[Olaf Simons, Gotha, Germany] This short tweet surprised me in its sharpness
@paperstargirl True only, right? People apply the normative argument when it does not concern them. Positivist when it does. @mahekoholic
— Aashish C (@c_aashish) April 1, 2013
I opened a twitter account for our website (as I had never understood why anyone would love to communicate in 140 character messages). Its quite unlike facebook, quite another game. Facebook is more exclusive with its system of mutual friendships and more authoritative with the feature of designed official pages you can run in order to send messages to fans and supply them with items they might “like” to spread. The regular facebook item is bigger: is an image with a message or an album of images. Facebook inspires the visualisation of messages.

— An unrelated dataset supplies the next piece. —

PBEsol gives MoTiPb2O6 (I4/m) a V/N of 12.3 Å³ per atom. PET-MAD-S 1.6 (machine-learned potential) gives AlGaInN3 (P3m1) an elastic constant C44 of 71.03 GPa, a νH of 0.288, a Vickers hardness HV from an empirical formula of 13.21 GPa, a polycrystalline longitudinal elastic wave velocity vl of 7.208 km s⁻¹, a vt (polycrystal) of 3.932 km s⁻¹ and a Debye temperature from elastic constants of 564.0 K. PET-MAD-S 1.6 (machine-learned potential) gives Sc6InN7 (R-3m) (remark: without LO-TO splitting) a maximum zone-center phonon frequency (no LO-TO splitting) of 675 1/cm. PBE predicts that GaAl2InO6 (R3) ((0001) plane strained biaxially by +2%) has an elastic strain energy of 10.65 meV per atom and a mean biaxial stress (tension positive) of 8.592 GPa. LDA predicts that GeSb2Se4 (I-4m2) (at 4 GPa) has an a-axis length of 5.510 angstrom, a lattice constant c of 10.80 angstrom, a density of 6.401 g cm⁻³, an average nearest-neighbour interatomic distance of 2.707 angstrom, a shortest Se–neighbor distance in the first coordination shell of 2.641 angstrom and a distance from Se to its farthest first-shell neighbor of 2.812 angstrom. In the lab, unstrained LaAs (Fm-3m) shows a volume of 29.09 Å³/atom (diffraction). PBEsol gives rock-salt lanthanum arsenide ((001) plane strained biaxially by -2%) a V/N of 27.6 Å³ per atom. PBE predicts that HfZr2NbO8 (P-4m2) (remark: doubtful) has an electronic DOS in a window of about ±0.4 eV centered on the Fermi energy of 0.254 states/eV per atom. LDA predicts that CdI2-type magnesium iodide ((0001)-plane biaxial strain: +2%, cell clamped out of plane) has a direction-averaged hole mass mh (harmonic mean) of 0.516 m₀, an elastic strain energy of 5.528 meV per atom and a mean biaxial stress (tension positive) of 1.339 GPa. r²SCAN gives Pb4S2SeTe (R3m) a theoretical bandgap energy of 0.82 eV. PBE+D3(BJ) predicts that W3ZrS8 (P-6m2) has an electronic DOS in a window of about ±0.4 eV centered on the Fermi energy of 0.125 states/eV per atom. PBE predicts that Al3AuLa (I4mm) (lattice fixed to that of LaCuAl3) has an average nearest-neighbour interatomic distance of 2.639 angstrom and an average Au-site bond length (5 nearest neighbors) of 2.519 angstrom. PBE gives GeZn2O3 (P3m1) a direction-averaged hole mass mh (harmonic mean) of 2.307 m₀. PET-OMat-S (machine-learned potential) predicts that ReVNb2 (P2/m) (+1% axial strain in the [010] direction) has a min. optical phonon freq. at Γ (imag. as negative) of 142.8 1/cm. PBEsol predicts that AlInPAs (R3m) has a V/N of 24.1 Å³ per atom. Measurements on HfSe2 (P-3m1) find a smallest direct gap of 2.02 eV (1T, reflectivity). PBE+D3(BJ) gives 1T-hafnium diselenide a theoretical minimum vertical band gap of 1.378 eV. PBE gives PbSi2CGe2 (P3m1) a bulk modulus of 71 GPa. PET-OMat-S (machine-learned potential) predicts that PtCo3GeSi3 (Pm) has a V/N of 13.1 Å³ per atom. PBEsol predicts that Zn2EuGe2 (P4/nmm) ((110) plane strained biaxially by +4.5%) (remark: doubtful) has an electronic DOS in a window of about ±0.2 eV centered on the Fermi energy of 0.462 states/eV per atom and a spin polarisation of the electronic states near the Fermi level of 57.55 %. PBE predicts that LaNiZn2 (Cmmm) (+3.6% uniaxial strain along [010], other dimensions held) has an electronic DOS in a window of about ±0.2 eV centered on the Fermi energy of 0.652 states/eV per atom. Experiment gives HgSO4 (Pmn21) a volume of 12.65 Å³/atom (diffraction). r²SCAN predicts that mercuric sulfate (HgSO4) (F-43m) has a V/N of 25.0 Å³ per atom. PET-OMat-S (machine-learned potential) gives Fe2SeTe (P-3m1) (remark: without LO-TO splitting) a maximum zone-center phonon frequency (no LO-TO splitting) of 226 1/cm. PBE+D3(BJ) gives ScInGeS (P3m1) (remark: without LO-TO splitting) a maximum zone-center phonon frequency (no LO-TO splitting) of 283 1/cm. PBE predicts that CrTaNbC3 (Amm2) (spins ferromagnetic) (remark: doubtful) has an electronic DOS in a window of about ±0.4 eV centered on the Fermi energy of 0.373 states/eV per atom and a spin polarisation of the electronic states near the Fermi level of 18.63 %. PBE predicts that Pt2Ru3 (I4/mmm) (-0.8% biaxial strain in the (001) plane) has a theoretical bandgap energy of 0.00 eV. Experiment gives Si (phase not stated) an electron mass of 0.19 m_e (smallest effective mass). rSCAN predicts that hexagonal diamond Si (P63/mmc) has an effective mass of electrons of 0.27 m₀. PBEsol gives Cr6GaAl (Pm-3) (on the lattice of Mo6GaAl) (remark: doubtful) an electronic DOS in a window of about ±0.2 eV centered on the Fermi energy of 0.877 states/eV per atom. PBE+U gives CsBeNiF6 (Imma) a V/N of 13.3 Å³ per atom. SevenNet-l3i5 (machine-learned potential) predicts that CuAu2 (P-3m1) ((0001) plane strained biaxially by -0.75%) has a V/N of 16.3 Å³ per atom. LDA predicts that AlGa2In3P6 (Cm) ((001) plane strained biaxially by +1.5%) has an a-axis length of 20.99 angstrom, a lattice constant b of 4.030 angstrom, a lattice constant c of 6.830 angstrom, a density of 4.271 g cm⁻³, an average nearest-neighbour interatomic distance of 2.398 angstrom and a shortest Al–neighbor distance in the first coordination shell of 2.369 angstrom. PBEsol gives PdNiSi2 (P2_1) (4 GPa) a N(EF) of 0.252 states/eV per atom. r²SCAN predicts that MgZnO2 (P-3m1) (-1.2% uniaxial strain along [11-20]) has an average strain perpendicular to the loading direction of 0.306 %. PBE predicts that an isolated sheet of zirconium ditelluride (ZrTe2) (in-plane strain: +1.5%, biaxial) has an electronic DOS in a window of about ±0.2 eV centered on the Fermi energy of 0.302 states/eV per atom.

Twitter is coincidental. Start with the search function. You can do “hashtag searches” – searches with a # at the #beginning of a #word, and you will find the community’s agreements on ongoing discourses to which new messages are supposed to belong. You can just as well search any word you like. Here the searches for positivism or positivist, and you will get far beyond the intended discourse, into the ongoing usage of the word.
Breathe positivism, girl
— Pau Kardashian (@Pau_JB) April 5, 2013
You can interfere in ongoing exchanges, quite indecent but funny. You can “retweet” a message you find funny among your followers, you can “favourite” it, but you can also address those who were involved in this exchange by pressing the reply button. Suddenly you are in their talk. They can block you of course, but they might allow you to be part of the party. Someone said something, like the person next to you at the ship’s railing looking into the same distance, you respond and are in a debate. Here a fragment of a morning of thought with Egyptian born actress Amanda Azim whose scattered remarks about ethics and the sciences had startled me:
.@positivistsorg Of course not. Bottomline is to prove, with evidence, that which is optimal – not a pretext to rule people
— Amanda Azim (@AmandaAzim) April 6, 2013
Most tweets that mention positivism are of the post-1950s evangelical type. People all around the world love to begin their days with the simple tweet #positivism! And voilá, its a wonderful day, here you are! I had an intriguing discussion about the historical usages of the word and its differentiations with Cascokid and can’t agree more:
The thing about Twitter: You try to tell a joke about Logical Positivism, and you end up in an excellent discussion w/a living(!) positivist
— Cascokid (@cascokid) April 6, 2013
well, the dead ones are not really talkative I’ve heard.